Exercise: Filter the listing below, please, and copy only the lines with the word "coupling".

Given records:
Task: estimate the Boltzmann transport at a constant relaxation time (r²SCAN's bands fitted to HSE06's, with spin-orbit coupling) result for HgCdTe2 [I-42d] (temperature: 600, bands: hse06, doping: 19).
Answer: thermopower at n = 10¹⁹ cm⁻³ and T = 600 K within the constant scattering time approximation -82 uV/K, electron conductivity effective mass at 600 K and a carrier concentration of 10¹⁹ cm⁻³ 0.09 m_0, N$_v$*K* for 10¹⁹ electrons/cm³ at T = 600 K 0.6, n-type PF_max (600 K, τ = 10 fs) 2.1 μW/(cm K²), n-type PF_max (best axis, 600 K, τ = 10 fs) 2.2 μW/(cm K²) and n-type PF_best/PF_worst at 600 K and the optimal doping for the best axis 1.0

Q: What does a constant relaxation time in r²SCAN with spin-orbit coupling give for Ca$_6$CuSn$_2$N [Fm$\bar{3}$m] (temperature: 600, doping: 19)?
A: The thermopower at n = 10¹⁹ cm⁻³ and T = 600 K within the constant scattering time approximation is -392 uV/K and the Seebeck coefficient at 600 K and a hole concentration of 10¹⁹ cm⁻³ in the constant relaxation time approximation is 556 uV/K.

Q: What does Boltzmann transport at a constant relaxation time (r²SCAN's bands fitted to HSE06's, with spin-orbit coupling) give for chalcopyrite AgInS2 [I-42d] (temperature: 600, bands: hse06, doping: 19)?
A: The thermopower at n = 10¹⁹ cm⁻³ and T = 600 K within the constant scattering time approximation is -174 uV/K, the electron conductivity effective mass at 600 K and a carrier concentration of 10¹⁹ cm⁻³ is 0.20 m_0, the N$_v$*K* for 10¹⁹ electrons/cm³ at T = 600 K is 0.8, the n-type PF_max (600 K, τ = 10 fs) is 4.4 μW/(cm K²), the n-type PF_max (best axis, 600 K, τ = 10 fs) is 4.6 μW/(cm K²) and the n-type PF_best/PF_worst at 600 K and the optimal doping for the best axis is 1.0.

Q: What does Boltzmann transport at a constant relaxation time (r²SCAN's bands fitted to HSE06's, with spin-orbit coupling) give for Bi$_4$CuSnIr$_7$Te$_3$Se$_8$ [R3] (temperature: 600, bands: hse06, doping: 19)?
A: The thermopower at n = 10¹⁹ cm⁻³ and T = 600 K within the constant scattering time approximation is -433 uV/K, the electron conductivity effective mass at 600 K and a carrier concentration of 10¹⁹ cm⁻³ is 0.94 m_0, the N$_v$*K* for 10¹⁹ electrons/cm³ at T = 600 K is 1.9, the n-type PF_max (600 K, τ = 10 fs) is 23.5 μW/(cm K²), the n-type PF_max (best axis, 600 K, τ = 10 fs) is 24.3 μW/(cm K²) and the n-type PF_best/PF_worst at 600 K and the optimal doping for the best axis is 1.1.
DFT results

Crystal & Symmetry & Functional & Remark & Result & experimental value \\
\hline
tungsten mononitride (WN) & Pnma & MACE-MPA-0 (machine-learned potential) & doubtful & volume 9.9 Å³ per atom & WN (P-6m2): volume 10.23 Å³/atom (diffraction) \\
Mn-Fe-Pt-Pd compound Mn4FePtPd4 & P4mm & AM05 & not the ground state; doubtful: it includes the strain energy of another functional's geometry & E_f -0.03 eV atom⁻¹ & - \\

Simulation summary

Compound; Space group; Case; Method; Volume [Å³ per atom]
stannite Cu2CdGeSe4; I-42m; -3.6% biaxial strain in the (001) plane; GGA-PBEsol; 22.1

hexagonal GaS, P63/mmc before relaxation / DFT (LDA) / relative energy vs. the R$\bar{3}$m polymorph -5.18 meV per atom
Ca$_{2}$LaTaO$_{6}$ (R$\bar{3}$) / DFT (r2SCAN) / computed band gap 4.31 eV
Pd$_{5}$Sn (R32) / mBEEF (remark: doubtful: it includes the strain energy of another functional's geometry) / E$_{f}$ -0.37 eV atom⁻¹
Ba$_{3}$SSe$_{2}$ (P$\bar{3}$m1) / DFT-PBEsol / K$_{0}$ 42 GPa
Cu$_{3}$Si (P4/mmm) / DFT (r2SCAN) / E$_{f}$ 0.08 eV atom⁻¹ [experiment: Cu3Si (phase not stated): formation enthalpy = -13.6 kJ/mol]
Be2SeS (Imma) / SCAN+rVV10 / E$_{f}$ -0.95 eV atom⁻¹
SrCu2Ga (C2/m) / DFT (LDA) / electronic density of states near the Fermi level (within about 0.2 eV) 0.468 states/eV per atom / average Fermi velocity 6.252 10⁵ m/s
ordered Rb$_{0.25}$K$_{0.5}$Na$_{0.25}$Br (P2/m), biaxially strained by +3% in the (001) plane, cell otherwise fixed / DFT-PBEsol / E$_{strained}$ − E$_{unstrained}$ 6.276 meV per atom / direction-averaged in-plane stress σ$_{ip}$ (positive for tension) 0.915 GPa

Answer for this exercise:
Task: estimate the Boltzmann transport at a constant relaxation time (r²SCAN's bands fitted to HSE06's, with spin-orbit coupling) result for HgCdTe2 [I-42d] (temperature: 600, bands: hse06, doping: 19).
Q: What does a constant relaxation time in r²SCAN with spin-orbit coupling give for Ca$_6$CuSn$_2$N [Fm$\bar{3}$m] (temperature: 600, doping: 19)?
Q: What does Boltzmann transport at a constant relaxation time (r²SCAN's bands fitted to HSE06's, with spin-orbit coupling) give for chalcopyrite AgInS2 [I-42d] (temperature: 600, bands: hse06, doping: 19)?
Q: What does Boltzmann transport at a constant relaxation time (r²SCAN's bands fitted to HSE06's, with spin-orbit coupling) give for Bi$_4$CuSnIr$_7$Te$_3$Se$_8$ [R3] (temperature: 600, bands: hse06, doping: 19)?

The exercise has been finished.